Out-Law News | 26 Oct 2016 | 4:16 pm | 2 min. read
The judgment means that Impact Funding Solutions is not entitled to make a claim against the now insolvent firm's insurers, regardless of the fact that the firm failed to perform its professional duties towards its clients in the conduct of the underlying litigation. Impact's claim against Barrington, the firm, must instead be based on Barrington's breach of warranty in its contract with Impact, according to the court.
"Insurers will be delighted that the Supreme Court has taken the opportunity to confirm that the primary purpose of solicitors' minimum terms of compulsory insurance is to safeguard the general public and not professional practitioners, who are able to look after themselves," said insurance law expert Manoj Vaghela of Pinsent Masons, the law firm behind Out-Law.com.
"This ruling safeguards the general public, while allowing insurers flexibility to exclude cover for contractual arrangements that solicitors make with third party litigation funders," he said.
This is the first of two cases currently before the Supreme Court dealing with the interpretation of the minimum terms and conditions of the compulsory PI insurance which all solicitors in England and Wales are required to take out. The second, which deals with aggregation clauses, was heard by the Supreme Court this month and judgment is expected shortly.
Barrington was a firm of solicitors specialising in workplace injury claims, particularly industrial deafness. It entered into an arrangement with Impact through which Impact loaned money to Barrington's clients to cover the costs of their claims, with the idea being that the loans would be repaid once that claim was successful. However, Barrington failed to properly investigate and handle those claims, putting it in breach of its warranty to Impact that it would perform its professional duties towards its clients. The clients were never able to repay their loans.
Impact successfully pursued Barrington in the High Court for the losses it had suffered from those loans. As the firm is now insolvent, the losses are instead claimed from Barrington's PI insurer under the 1930 Third Parties (Rights Against Insurers) Act. In 2013, the High Court denied Impact's claim; but its ruling was overturned by the Court of Appeal in 2015 which held that the nature of the loans made them "inherently part of the solicitors' professional practice".

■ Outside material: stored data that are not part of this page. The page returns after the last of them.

Simulation summary

NbMo (space group Pm-3m, no. 221)
functional: PBEsol
Poisson's ratio (Hill average): 0.333
longitudinal speed of sound in a polycrystal: 6.030 km/s
transverse speed of sound in a polycrystal: 3.016 km/s
elastic Debye temperature: 397.6 K
elastic constant C11: 407.9 GPa
elastic constant C12: 148.1 GPa
measured: Nb0.5Mo0.5 (alloy, bcc, Im-3m): Debye temperature 380 K (calorimetric)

DFT results

We ran r2SCAN+rVV10 on the reaction O-H* + HfCp2Me2 → O-Hf(C5H5)2Me* + CH4 (HfCp2Me2 = bis(cyclopentadienyl)dimethylhafnium) at a full inhibitor layer of butylphosphonic acid (bound by BuPO3H2 + OH* → PC4H10O3* + H2O; 3.4 per nm²), less one molecule per cell, on amorphous SiO₂ surface bearing 4.1 OH groups per nm² (A = 1.45 nm² per cell) (remark: one patch of a glass that a learned potential made; the slab has a lower form) and found that its Bader net atomic charge of the reacting O at the saddle point is -1.52 e, its Bader net atomic charge of the reacting H at the saddle point is 0.48 e, its Bader net atomic charge of the reacting Hf at the saddle point is 2.27 e and its Bader net atomic charge of the reacting C at the saddle point is -0.41 e.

crystal, case, functional, Cu-Cu bond length (min) [Å], max. Cu-Cu bond distance [Å], bond length between surface Cu and adsorbate O [Å]
bare Cu(111), "surface Cu atom (bonded to 9 Cu, and to O of the adsorbate; 0.1 Å above the adsorbate-free surface's top heavy atom) beside intact adsorbed HCOOH, coverage 1.14 per nm²", r2SCAN+rVV10, 2.53, 2.58, 2.10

Simulation summary

[rev-vdW-DF2//r²SCAN+rVV10] methylated amorphous SiO2 (a model of SiOCH), with 2.8 Si-CH3 and 1.4 OH per nm², reaction O-H* + Ru(EtCp)2 → O-Ru(EtCp)* + EtCpH (Ru(EtCp)2 = bis(ethylcyclopentadienyl)ruthenium) at a full inhibitor layer of hexamethyldisilazane (bound by SiMe3(NHSiMe3) + H* → SiC3H9* + SiC3H11N; 0.7 per nm²), 1.45 nm² cell (remark: not checked against measurements; one patch of a glass that a learned potential made; the slab may have a lower form): transition-state energy referenced to the reactants at infinite separation = 1.81 eV, activation barrier from the adsorbed state = 2.46 eV, ΔE‡ shift of the TS level by the inhibitor (inhibited − uninhibited, best site on each) = 0.61 eV, ΔE, separated reactants → adsorbed products = 0.98 eV, overall reaction energy, separated reactants to separated products = 2.55 eV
DFT results

| Crystal | Space group | System | Theory | Result |
|---|---|---|---|---|
| Cd₃Zn₅S₈ | P3m1 | - | HSEsol | calculated band gap 2.2 eV |
| Rb₂GeS₃ | C2/m | +3% biaxial strain in the (001) plane | PBEsol | lattice constant a 13.84 Å; lattice constant b 7.036 Å; lattice constant c 9.637 Å; density 3.002 g/cm³; mean distance to the nearest neighbour 2.574 Å; shortest distance from Ge to its first shell of neighbours 2.173 Å |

Computed values

At the r2SCAN+U level, the hafnium titanium oxide Hf2TiO5 (No. 1) shows a maximum on-site magnetic moment of 1.40 μ_B and a magnetization of 0.24 T.
According to r2SCAN+rVV10, the zirconium tin oxide Zr2SnO6 (No. 7) has an enthalpy of formation of -3.15 eV per atom.
At the r²SCAN level, the lithium lutetium silicide Li2Lu3Si3 (No. 63) shows a magnetic moment of 0.12 μB per atom.
According to r2SCAN+rVV10, intermetallic Mn2ZnSn (No. 63) has an elastic shear modulus of 30 GPa and a Young's modulus of elasticity of 80 GPa.
At the r²SCAN level, the barium palladium aluminum oxide BaPdAl2O5 (No. 63) shows an enthalpy of formation of -2.64 eV per atom.
At the r2SCAN+rVV10 level, intermetallic AgAu6Zn2Al (No. 123) shows a mass density of 14.86 g/cm^3, an energy above the convex hull of competing phases of 14 meV/atom, a cohesive energy per atom of 3.51 eV per atom and a density of states at the Fermi level of 0.25 per eV per atom.
At the r²SCAN level, the (110) surface of TiAg4 (I4/m) shows a work function Φ of 4.30 eV.
At the r2SCAN+rVV10 level, the intermetallic CoBi3(010) surface (No. 14) shows a work function Φ of 3.98 eV.
At the r²SCAN level, the lithium niobium oxide Li4NbO5 (No. 1) shows a bulk modulus B of 83 GPa.
At the the RPA on formation and cohesion (on r2SCAN's orbitals) level, T2-Al2C2Mg (No. 164) shows a RPA formation energy of -0.27 eV per atom and an E_coh (RPA) of 4.67 eV per atom.
According to r²SCAN, Rb2B4O7 (rubidium tetraborate) (No. 2) has an enthalpy of formation of -2.56 eV per atom.
At the r²SCAN level, intermetallic CrAgAl2 (No. 129) shows an enthalpy of formation of -0.03 eV per atom.
According to r²SCAN, the (100) surface plane of lithium copper titanium oxide LiCu3Ti2O6 (No. 12) has a γ_surf of 0.70 J m-2.
According to r2SCAN+U, the manganese rhodium zirconium oxide MnRhZrO5 (No. 14) (remark: the magnetic order is undecided) has a maximum on-site magnetic moment of 3.43 μ_B, a magnetization of 0.00 T and a ferromagnetic stabilization energy relative to the lowest competing magnetic order of -2 meV per magnetic atom.
According to r²SCAN, HfTiCr3As5 (R3m) has an enthalpy of formation of -0.69 eV per atom.
According to r²SCAN, the (10-12) surface plane of thorium iron silicide Th2Fe9Si (No. 156) has a γ_surf of 2.02 J m-2.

Solicitors in England and Wales are required to take out and maintain PI insurance which meets certain minimum standards. Solicitors in Scotland are subject to similar requirements under separate legislation. This insurance must as a minimum indemnify the firm against civil liability arising as a result of its private legal practice, but need not necessarily cover the firm's "trading or personal debt" or any breaches of contract with third parties. PI policies generally provide that these minimum terms will override those set out in the policy in the event of any dispute.

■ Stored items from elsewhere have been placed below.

Within PBEsol, strontium hexafluorozirconate [Fm3̄m, no. 225] (remark: doubtful) is found to have an electron effective mass of 3.11 mₑ. Al1 N4 Sc3 [C2/m, no. 12] (ε_biax = +1.5% in the (001) plane, all other strains zero) was studied in B3LYP, where its calculated E_g (direct) equals 2.806 eV. Within PBEsol, cesium hexabromotungstate(V) [R3̄m, no. 166] ((0001) plane strained biaxially by +4.5%) is found to have an electronic density of states near the Fermi level (within about 0.2 eV) of 1.343 states/eV per atom, a ΔE vs. the undeformed cell of 6.859 meV atom⁻¹ and a mean in-plane stress (negative in compression) of 0.542 GPa. Al2 Ga3 N3 P2 [R3m, no. 160] was studied in HSE06, where its electronic density of states near the Fermi level (within about 0.2 eV) equals 0.039 states/eV per atom.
Computed values

Formula & Space group & Case & Method & Remark & Result \\
\hline
BaPdCl4 & Pbcn & (010) surface, 18.6 Å film & r²SCAN+D3(BJ) & - & electron affinity χ 4.2 eV \\
U2Ni2In & P4/mbm & - & PBEsol & doubtful: the average over energy may be far from the value at the Fermi level itself, and can even change the other way & near-EF spin polarization 54.34 % \\
Ir2Co & C2/m & (100) surface, 14.0 Å film & r²SCAN+rVV10 & doubtful: it includes the strain energy of another functional's geometry & specific surface energy 3.4 J/m² \\
Y7Pt2Se2 & Imm2 & (010) surface, slab thickness = 15.1 Å & PBEsol & - & specific surface energy 1.6 J/m² \\
GeSiC & I-4m2 & gallium-on-silicon substitution (Ga_Si), 1 of 10 replaced & HSE06 & - & substitutional energy -0.4 eV \\
La2Sn2O7 & Fd-3m & Fe substituting for Sn, 1 in 8 & r2SCAN & - & substitutional energy 2.4 eV \\
Pt2AgSn4 & R-3m & neutral platinum antisite on the tin site (Pt_Sn) (6-fold site), 28-atom supercell, referenced to the pure elements & AM05 & doubtful: it includes the strain energy of another functional's geometry & energy of formation 1.2 eV \\
MgPd3Cu2 & P-3m1 & (10-10) surface, slab thickness = 11.1 Å & r2SCAN & - & specific surface energy 1.7 J/m² \\
VW3CN3 & P3m1 & neutral nitrogen self-interstitial (N_i), periodic cell with 32 atoms & optB86b-vdW & - & electronic DOS in a window of about ±0.4 eV centered on the Fermi energy 0.336 states/eV per atom \\
Ni2Si & - & (100)-oriented slab, with a thickness of about 8 Å & PBEsol+DMFT & - & long-time d-shell moment in the paramagnet (maximum over sites) 0.047 Bohr magnetons; maximum instantaneous local moment of a d shell 0.983 Bohr magnetons; m*/m_band 1.234 \\
Mg2InSbN4 & Pmn2_1 & bismuth-on-antimony substitution (Bi_Sb), 1 of 4 replaced & HSE06 & - & computed largest Eg near the Fermi energy 1.982 eV; computed E_LUMO − E_HOMO 1.982 eV \\
HfNi2Si3 & C2/m & - & HSE06 & - & electronic DOS in a window of about ±0.4 eV centered on the Fermi energy 0.258 states/eV per atom \\
Sc2Rh4ZnSn & R-3m & (10-10) surface, slab thickness = 3.8 Å & vdW-DF & - & vacuum work function 3.5 eV \\
Sr2Ta2O7 & C2/m & - & OFR2 & - & me* 0.55 m_0 \\
Sc4C2Bi & R-3m & - & vdW-DF-C09 & doubtful: it includes the strain energy of another functional's geometry & formation energy -0.7 eV/atom \\
CrPt5As & P4/mmm & Al substituting for Pt (12-fold site), 1 in 20 & PBEsol & - & electronic DOS in a window of about ±0.4 eV centered on the Fermi energy 0.754 states/eV per atom; near-EF spin polarization 59.18 %; total spin magnetic moment of the cell 13.23 Bohr magnetons; maximum local spin moment 2.914 Bohr magnetons \\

DFT results

In8Bi4SeS3 (space group C222) by r2SCAN+rVV10 (remark: doubtful: it includes the strain energy of another functional's geometry) -> ΔH_mix relative to In2BiSe (I41/amd) and In2BiS (I41/amd) 1.485 meV/atom
In8Bi4Se3S (space group C222) by PET-OMat-S (machine-learned potential) (remark: doubtful: the cell and its end members may not have kept one structure) -> ΔH_mix relative to In2BiSe (I41/amd) and In2BiS (I41/amd) 1.439 meV/atom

In his leading judgment, Lord Hodge concluded that the agreement between Impact and Barrington was a contract for the supply of services to Barrington. Those services - the loans - were provided "in the course of Barrington's provision of legal services". The minimum terms of solicitors' compulsory insurance explicitly permit the exclusion of liabilities of this nature from the scope of PI insurance, he said.
He added that there was "no basis for implying additional words into the exclusion in order to limit its scope".
"In my view, it cannot be said that the policy would lack commercial or practical coherence if a term restricting the scope of the exclusion were not implied," he said.
"In the present case it is fairly said that the breach of duty in the warranty on which Impact relies is a breach of duty by Barrington to its clients. But Impact's claim is not a claim which is derived from the clients' claims. … In short, Impact's cause of action under the [agreement with Barrington] is an independent cause of action. Excluding such a claim creates no incoherence in the policy, as it is the combination of the opening clause and the exclusions that delimits [the insurers'] contractual liability," he said.